The ability of the field ion microscope to routinely visualize individual atoms on a crystal is being used to investigate phenomena important to the atomistic understanding of overlayers. Three related topics are under study: (1) the dependence of pair interactions between adatoms upon the chemical identity of the adatoms and upon the nature of the substrate surface; (2) the contibutions of many-atom interactions to overlayer stability; and (3) the effects of interaction between adatoms upon mobility in concentrated layers.

This project involves characterization of corrosion growths in water pipes. Sample sections of pipes are removed from working drinking water systems in various cities. Water treatments are run through the systems for a period of time ranging from six months to two years, and then another sample section is removed from the system. These sections are shipped to the University of Illinois, where qualitative characterization of before-treatment and after-treatment pipes is done to determine the effectiveness of the water treatments used. Characterization techniques used include light microscopy, SEM, EDS, and XRD.

Electron microscopy is being used in conjunction with water treatment studies in an effort to better understand the role of different water treatment products in the control of lead and copper corrosion for household plumbing systems. Test coupons consisting of copper pipe partially coated with a lead-tin solder were used in several water distribution systems and in several pilot treatment studies. Now removed from service, the interior surfaces of these coupons are being characterized by SEM and EDS. One goal is to correlate the corrosion scales, mineral deposits, and other films with the different types of water treatment used and with the results of water quality analyses. Another interest is to assess the protective qualities of the mineral deposits which frequently form uniform coatings on the pipe surfaces. These layers are produced as a result of the water treatment and may be the key to solving the lead and copper corrosion problems.

While not altogether new, anodic spark deposition (ASD) is a most promising and versatile process for the application of a wide range of novel ceramic coatings that has yet to be exploited. It is a comparatively rapid, subconventional temperature process that occurs at the positive electrode of an electrolytic cell via a complex set of reactions that involves sparking. The aim of this research is to determine the feasibility of the application of diamond and/or diamondlike carbon films by ASD. Such films have also been put down in connection with this program by chemical vapor deposition techniques.

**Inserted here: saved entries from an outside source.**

DFT results

r2SCAN run on zinc blende SiGe, manganese incorporated on the silicon sublattice, an ordered alloy, in its lowest form at each charge (remark: not checked against measurements) finished: relaxation volume (charge -2, Fermi level at the valence band top) = 6.9 Å³, relaxation volume (charge -2, Fermi level at the conduction band bottom) = 12.5 Å³, slope of the formation energy with tensile biaxial strain in the (001) plane (charge -2, Fermi level at the valence band top) = -47 meV/%, slope of the formation energy with tensile strain under uniaxial stress along [110] (charge -2, Fermi level at the valence band top) = -23 meV/%
LC-ωPBE-D3(BJ)/SMD//B3LYP-D4 with no outer waters run on aqueous conversion of [Fe(CN)5(H2O)]³⁻ (octahedral, singlet, ligand bound by 5 C) to [Fe(CN)5]³⁻ (trigonal bipyramidal, quintet, ligand bound by 5 C), balanced by liquid water; ligand, in any protonation state: cyanide (remark: not checked against measurements; a species may have a lower form) finished: standard Gibbs energy change at 25 °C = 71.2 kJ/mol
r²SCAN+rVV10 run on w-GaN:Y with Y at 33.3% of cation sites, (0001) film at -1% biaxial strain, one quasi-random Ga32Y16N48 cell (remark: not checked against measurements) finished: static permittivity perpendicular to c (at fixed strain) = 11.47, static permittivity along c (at fixed strain) = 14.26
HSE06 ΔSCF run on SiO2 on polar 4H-SiC surfaces, C atom (bonded to 4 Si at 1.86 to 1.90 Å; 3.1 Å from the defect's centre; 6.4 Å into the 4H-SiC from the interface at the Si face (0001) of 4H-SiC) at Si on C's site (charge 0; 6.4 Å into the 4H-SiC from the interface at the Si face (0001) of 4H-SiC) in a stack (remark: atoms' shifts narrowly missed their lab check; one small model of the interface) finished: core-level C 1s binding-energy shift (relative to the mean line inside the 4H-SiC without the defect) = -0.03 eV
LAK + Landauer transport run on Σ3 (111)[1-10] symmetric tilt grain boundary of CsCl-structured NiAl with N in interstitial sites, 1.76 solute atoms per nm² (remark: the same calculation in r2SCAN missed its lab check on pure metals' clean boundaries; may not be converged) finished: specific resistance added to the clean boundary's = 0.173 fΩ m², specific resistance = 0.891 fΩ m², mean electron reflection probability = 49.0 %, Landauer conductance per area = 0.5500 ×10¹⁵ S/m²
r²SCAN on r²SCAN+rVV10 geometries run on gaseous benzotriazole, C atom (bonded to H and 2 C; C-C 1.38 to 1.39 Å), isolated molecule finished: Bader charge of C (ground state) = -0.10 e, Bader charge of C (with the core hole, counting its charge) = -1.24 e
r²SCAN+rVV10 run on tetragonal (P42/nmc) phase of HfO2 doped with Lu on 12.5% of cation sites, with 3.12% of the O sites vacant for charge compensation, stress-free, one quasi-random Hf28Lu4O62 cell (remark: not checked against measurements; the tetragonal cell is distorted, and is tetragonal only on average) finished: mean optical permittivity = 4.67
harmonic transition-state theory on RPBE//rev-vdW-DF2 run on surface dissociation step CH2NH* + * → CHNH* + H* on Hf/N-terminated HfN(100) (remark: the program warned about an electronic state) finished: log10 of the forward rate constant in s⁻¹ (200 °C) = 5.4, log10 of the forward rate constant in s⁻¹ (300 °C) = 6.7, log10 of the forward rate constant in s⁻¹ (400 °C) = 7.6, log10 of the backward rate constant in s⁻¹ (300 °C, per site at unit coverages) = 7.2, log10 of the reaction probability per collision from the gas (300 °C) = 0.0
B2GP-PLYP-D3(BJ)//ωB97X-D3(BJ) run on the gas-phase dissociative electron attachment e⁻ + CH2NHMe → CH2=NH + CH3⁻, parent molecule: methylaminomethyl radical (remark: not checked against measurements) finished: thermochemical threshold energy at 0 K = 0.87 eV
r²SCAN+rVV10//rev-vdW-DF2 run on SiH2Cl2 on Si-terminated C54-TiSi2(111) (remark: the same calculation in rev-vdW-DF2 missed its lab check on binding energies; some starts fell apart, so it may be short-lived) finished: harmonic free energy of adsorption at 10 Pa (200 °C) = 0.71 eV, harmonic free energy of adsorption at 10 Pa (300 °C) = 0.95 eV, harmonic free energy of adsorption at 10 Pa (400 °C) = 1.19 eV
r²SCAN+rVV10 run on antipolar orthorhombic (Pbca) HfO2 with La on 3.12% of the cation sites, Al on 3.12% of the cation sites and compensating vacancies on 1.56% of the O sites, stress-free, one quasi-random Hf30LaAlO63 cell finished: effective coordination number of O = 3.4, mean bond length of O = 2.124 Å
CCSD(T)//PBE0-D3(BJ) run on gas-phase reaction BH2(OEt) → BH2 + OEt (remark: not checked against measurements) finished: bond dissociation enthalpy at 298 K = 588.4 kJ/mol
r²SCAN+rVV10 run on polar orthorhombic Hf0.25Zr0.75O2 (space group 29) with cation-site Y at 12.5% and compensating O vacancies on 3.12% of the O sublattice, stress-free, one quasi-random Zr21Hf7Y4O62 cell (remark: a more distorted form of the stress-free polar phase is lower) finished: mean Born effective charge of Y = 3.96 e, mean Born effective charge of Zr = 5.28 e, mean Born effective charge of Hf = 5.18 e, mean Born effective charge of O = -2.63 e
HSE06-D3(BJ)//r²SCAN+rVV10 run on a-Al2O3 with an OH site density of 7.2 sites/nm², reaction O-H* + MoCp2H2 → O-MoH2(C5H5)* + CpH (MoCp2H2 = bis(cyclopentadienyl)dihydridomolybdenum) at a full inhibitor layer of bis(dimethylamino)dimethylsilane (bound by SiMe2(NMe2)2 + H* → SiC4H12N* + C2H7N; 1.8 per nm²), 1.11 nm² cell (remark: not checked against measurements; one patch of a glass that a learned potential made; the slab has a lower form) finished: transition-state energy (relative to the separated reactants) = 2.05 eV, activation barrier (from the adsorbed state) = 2.69 eV, shift of the transition-state energy by the inhibitor (inhibited less uninhibited surface, each at its best site) = 1.40 eV, reaction energy (from the separated reactants to the adsorbed products) = 1.28 eV, reaction energy (from the separated reactants to the separated products) = 1.32 eV
PBEsol run on coherent rutile TiO2/GeO2 multilayer with periodic (110) stacking, 3 and 1 cation planes in turn, stress-free (remark: not checked against measurements) finished: energy relative to 0.75 rutile TiO2 + 0.25 rutile GeO2 = 16.5 meV per formula unit
scalar-relativistic r²SCAN run on free pair of neutral chlorine and titanium atoms, lowest electronic state found, spin-unrestricted finished: expectation value of S² (1.8 Å apart) = 3.76, expectation value of S² (2 Å apart) = 3.76
HSE06 run on monoclinic gallium oxide, arsenic incorporated on the oxygen sublattice, on the O site with 3 Ga neighbours at a mean 1.87 Å, net spin 0 μB at charge +1 and 1 μB at charge 0, in a metastable form at charge 0 (remark: one charge is never the lowest (negative U)) finished: mass-weighted displacement ΔQ between the charge states (+1/0) = 3.31 amu^½ Å, largest displacement of an atom between the charge states (+1/0) = 0.47 Å
CCSD(T)//ωB97X-D3(BJ) run on gaseous AlI3, name: aluminium triiodide (remark: not checked against measurements) finished: vertical electron affinity = 0.30 eV, adiabatic electron affinity = 1.74 eV, anion vertical detachment energy = 2.62 eV
r²SCAN + T-matrix and Boltzmann transport run on β-silicon nitride, antimony incorporated on the silicon sublattice, charge +1, no free-carrier scattering, 1e20 defects/cm³ (remark: this method missed its lab check on dopants that give free carriers; this method makes the pure crystal's conductivity far too high) finished: mean phonon-defect scattering rate from the mass change alone (2 THz) = 1.9 ns⁻¹, mean phonon-defect scattering rate from the mass change alone (3 THz) = 19 ns⁻¹, mean phonon-defect scattering rate from the mass change alone (4 THz) = 76 ns⁻¹, mean phonon-defect scattering rate from the mass change alone (6 THz) = 190 ns⁻¹, mean phonon-defect scattering rate from the mass change alone (8 THz) = 90 ns⁻¹, mean phonon-defect scattering rate from the mass change alone (12 THz) = 66 ns⁻¹
r²SCAN+rVV10//rev-vdW-DF2 run on adsorbed CHCNCH on Ru(10-11) (remark: the same calculation in rev-vdW-DF2 missed its lab check) finished: formation energy (against CH4(g), NH3(g) and H2(g)) = 3.80 eV
B3LYP-D4/C-PCM run on aqueous cleavage of the Si-Si bond of SiH(OSiH3)(SiH3)-SiH3 (a cluster model of silicon's native oxide) by water, 3 further explicit waters, in pure water, associative path (remark: this method missed its lab check) finished: Gibbs energy rise at 25 °C (between the two points that set ωB97M-V's barrier) = 118.2 kJ/mol
r²SCAN + Landauer transport run on hcp Ru(0001)/TaN(001)/hcp Ru(0001) sandwich with 4 atomic layers of rock-salt TaN, listed from the bottom up, matched at 15:10:15 surface cells, strained by up to 1.8%, each crystal's close-packed rows turned from the last one's by 4° then 4° (remark: this method missed its lab check on sharp joins of pure metals; an idealized interface) finished: specific resistance = 5.79 fΩ m², mean electron reflection probability = 90.7 %, Landauer conductance per area = 0.1566 ×10¹⁵ S/m²
r²SCAN + a Boltzmann size-effect model run on GaPdLi2 (F-43m, cubic), (001) top surface, current along [110], single crystal with fully diffuse surfaces (remark: not checked against measurements; its bulk resistivity comes from a calculation that missed its lab check) finished: square-wire resistivity at 295 K (5 nm wide) = 24.9 μΩ cm, square-wire resistivity at 295 K (10 nm wide) = 16.5 μΩ cm, square-wire resistivity at 295 K (20 nm wide) = 12.4 μΩ cm
rev-vdW-DF2 run on Mo(PF3)6 adspecies on the Si termination of tetragonal MoSi2(112) (remark: this method missed its lab check) finished: adsorption energy (negative if bound) = -0.51 eV, formation energy (against Mo(s), HF(g), PH3(g) and H2(g)) = -11.97 eV
HSE06 ΔSCF on r²SCAN+rVV10 geometries run on dried amorphous SiO2 surface with strained, exposed Si and a free OH density of 1.4 nm⁻², Si atom (bonded to 3 H and N; one of 3 alike) of intact adsorbed trisilylamine, coverage 0.69 per nm² (remark: its lab check passed, but had no case like this; one small patch, and a learned potential made the glass; the surface is metastable, as it has a lower form; at best metastable, as a reacted form is lower) finished: core-level Si 2p3/2 binding energy (from the vacuum level of the adsorbate-free surface, calibrated to one measured line) = 107.83 eV, core-level Si 2p3/2 binding-energy shift (relative to the substrate's own line) = -1.02 eV
LDA run on tetragonal (P42/nmc) phase of Hf0.5Zr0.5O2 doped with Mn on 6.25% of cation sites, with 3.12% of the O sites vacant for charge compensation, stress-free, one quasi-random Hf15Zr15Mn2O62 cell (remark: not checked against measurements) finished: shortest edge of the pseudocubic cell = 5.021 Å, middle edge of the pseudocubic cell = 5.024 Å, longest edge of the pseudocubic cell = 5.089 Å
HSE06 on r²SCAN geometries run on aluminum arsenide (AlAs) (F-43m, cubic), Bi on As's site at the intrinsic stacking fault on (111), charge 0 (remark: not checked against measurements) finished: segregation energy (on the site nearest the fault plane, negative if bound) = -0.021 eV
r²SCAN+rVV10 run on acetic acid adsorbed on a free monolayer of MoS2, coverage 0.72 per nm², intact finished: net Bader charge on the adsorbate = -0.01 e, vacuum level shift on adsorption = -0.11 eV
harmonic transition-state theory on RPBE//rev-vdW-DF2 run on the reaction chain-C6* → CCCC* + C2* on Al-terminated γ-TiAl(110), chain-C6: a chain of bare carbon atoms finished: log10 of the forward rate constant in s⁻¹ (200 °C) = 1.3, log10 of the forward rate constant in s⁻¹ (300 °C) = 3.4, log10 of the forward rate constant in s⁻¹ (400 °C) = 4.9, log10 of the backward rate constant in s⁻¹ (300 °C, per site at unit coverages) = 8.2
BEEF-vdW on rescaled rev-vdW-DF2 geometries run on As in place of one Ti atom 4.2 Å below the TiN(100) surface (remark: the same calculation in rev-vdW-DF2 missed its lab check on pure metals) finished: substitution energy (As taken from gaseous AsH3 minus 3/2 H2, Ti returned to solid Ti) = 5.91 eV
RPBE on r²SCAN+rVV10 geometries run on a shorted capacitor of polar (Pca21) HfO2 (001) between Ru(0001) electrodes, 8 cation planes thick, hcp Ru strained to fit the film, abrupt single-domain model, polarization counted from cubic fluorite (remark: the same calculation in HSE06 missed its lab check; the electrode is strained by up to 6.4%) finished: electron barrier (interface that the polarization points away from) = 2.31 eV, electron barrier (interface that the polarization points toward) = 2.51 eV, hole barrier (interface that the polarization points away from) = 2.29 eV, hole barrier (interface that the polarization points toward) = 2.09 eV
r²SCAN+rVV10 run on clean Al(100) surface after uptake of 12.6 Cl atoms/nm², reaction Cl(g) → Cl(surface), 1.27 nm² cell (remark: this method missed its lab check; a rebuilt layer, which a real surface needn't reach) finished: mean reaction energy (from zero up to this coverage) = -3.71 eV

Gas tight layers of stabilized zirconia are being deposited on carbon from vapors of the chlorides by means of the local electrochemical cell set up by the electrolytic properties of the growing ceramic coating. The electrolytical properties of the coating are being evaluated as a means of protecting the carbon from oxidation at elevated temperatures in an oxidizing atmosphere. Polarization processes at the carbon electrode are being evaluated by potentiometric measurements, and the volume of oxidation reaction products is being monitored by means of a Bunsen tower.